I think my discomfort with her is amplified on two levels: One, by being just about her age, and two, by not really being a reality TV watcher. For me I’m just like, This poor lady. Why are they throwing her into the deep end in her flowing caftan? But I’m also just sort of alienated by the fundamental idea of the show, that these women are going to “find love,” actually end up with these men. Wanting to have sex with a younger man is one thing. They’re going to be in a couple with a 20-year-old?

Well, we’re four episodes in and we have no idea what the trajectory will be—how many episodes it takes until they get paired up. On The Bachelor we’re spending all season working towards that proposal. On MILF Manor, no one’s talking about marriage in that way. They’re talking about a very valid form of intimacy and companionship that at least feels right to all of them—most of the sons have sort of admitted, or are playing the role perfectly, that they’re sincerely into older women, and maybe have experience dating women in this age bracket.

You argue that watching uncomfortable TV has political and social effects, that it translates into some way of being in the world. Like the people of the 1950s whose TVs taught them about the suburban, white-collar, middle-class postwar fantasy, we are learning something from our uncomfortable TV. What am I getting from MILF Manor, and from how I feel, seeing it?

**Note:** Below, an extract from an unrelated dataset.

{"formula": "ThReB4", "sg": "#65", "xc": "ML-r2SCAN", "mean linear CTE at 300 K [ppm/°C]": 5.3}
{"formula": "CaCr2CoO5", "sg": "#14", "xc": "ML-r2SCAN+U", "compression modulus [GPa]": 171}
{"formula": "tricalcium tellurate", "sg": "#206", "xc": "ML-HSE06", "high-frequency relative permittivity": 3.16}
{"formula": "(10-12)-oriented YMg5 surface", "sg": "#189", "xc": "ML-RPBE", "CH3 adsorption energy (RPBE) [eV]": 0.34}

Our television still teaches us how to live in our world. It’s just that the economic and social realities of today are marked by precarity, anxiety, crisis, dread. I make a distinction: Discomfort while watching TV is mild. It’s not pain, right? It’s mild inconvenience, it’s irritation, it’s kind of creepiness, but it’s not full-on, visceral disgust that makes you say, I’m going to turn this off. I’m going to not participate.

And that’s kind of like what living in our system of economic and social realities can be like. It’s the frustration you have because you’re on the phone with your health care provider, and all you’re getting are automated messages, and you’re saying “Representative!” more and more loudly. That’s a form of discomfort that is now kind of normalized and kind of expected.

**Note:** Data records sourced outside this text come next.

Learned estimates of DFT results for possibly hypothetical materials:

1. PdSe2 in Ia-3d: ML-DFT (r2SCAN) (remark: without LO-TO splitting) ω_max(Γ) 234 cm^-1
2. AlAs0.75Sb0.25/In0.125Al0.75Ga0.125As0.0625P0.0625Sb0.875 on ZnTe(001): ML-HSE06 with spin–orbit coupling (remark: this method failed a lab check) ΔE_c (In0.125Al0.75Ga0.125As0.0625P0.0625Sb0.875 relative to AlAs0.75Sb0.25) 0.48 eV
3. Ti24Al4Sn3Pd in C2/c: ML-r2SCAN+rVV10 plasma frequency 1.46 eV
4. B2O3 in R-3: ML-DFT (r2SCAN) average LTC at 300 K excluding isotope scattering, from r2SCAN Boltzmann transport calculations 8.5 W/m-K
5. (1 1 0) Mg4Ag3Ga surface in P4/mmm: ML-DFT (r2SCAN) work function 4.03 eV
6. (2 1 1) VRu surface in Pm-3m: ML-DFT (r2SCAN) work function 4.14 eV
7. Re(0001) on ZrO2-ended BaZrO3(001) (cubic perovskite type): ML-r2SCAN+rVV10 with HSE06 band edges Schottky barrier height for electrons 1.56 eV
8. AgRaF6 in R-3: ML-r2SCAN+U hole eff. mass 10.5 m₀
9. Ca4Ni2RuC5 in C2: ML-DFT (PBEsol) ρ(300 K) 102 micro-ohm cm
10. amorphous Si43Ta30Al27 oxynitride with 38% N: ML-hybrid DFT (HSE06) (remark: a learned potential made the glass) estimated bandgap energy with band tails included 3.48 eV
11. AuAlGe2S6 in C2/c: ML-DFT (r2SCAN) hole eff. mass 1.52 m₀
12. BaSnGe3O9 in P-6c2, at 300 K: ML-DFT (r2SCAN) lattice thermal conductivity without isotope scattering 2.66 W/m-K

And so, our entertainment programming reflects the same thing as well. Girls is a great example of this. We know that television has gotten us on board with antiheroes, but think about how Lena Dunham is irritating in part because being irritating is kind of a survival skill that you have to use in order to get ahead in the post-recession economy

How we read discomfort is something that’s very subjective. As a queer male watching MILF Manor, I think it’s slightly less uncomfortable for me. In a lot of queer communities, intergenerational dating is a lot more common.

Even our conversation about Charlene shows that. I see her as deeply uncomfortable to view, and you, not so much.

Even though we think of discomfort as being something that’s just so, like, individual, like individually perceived, it’s a vibe that is also embedded in the very forms and structures and aesthetics and styles that these programs have.

That’s why MILF Manor is interesting to me. It’s not just the incest factor, right? It’s also how the show is structured that helps us kind of acclimate to that discomfort and to kind of even enjoy that discomfort. The premiere of the American version of The Office was almost two decades ago. We’ve had two decades of kind of awkward, cringe-y comedies that helped acculturate us to these kinds of like forms and scenarios. MILF Manor is kind of a really textbook example of how these systems of discomfort proliferate in our society.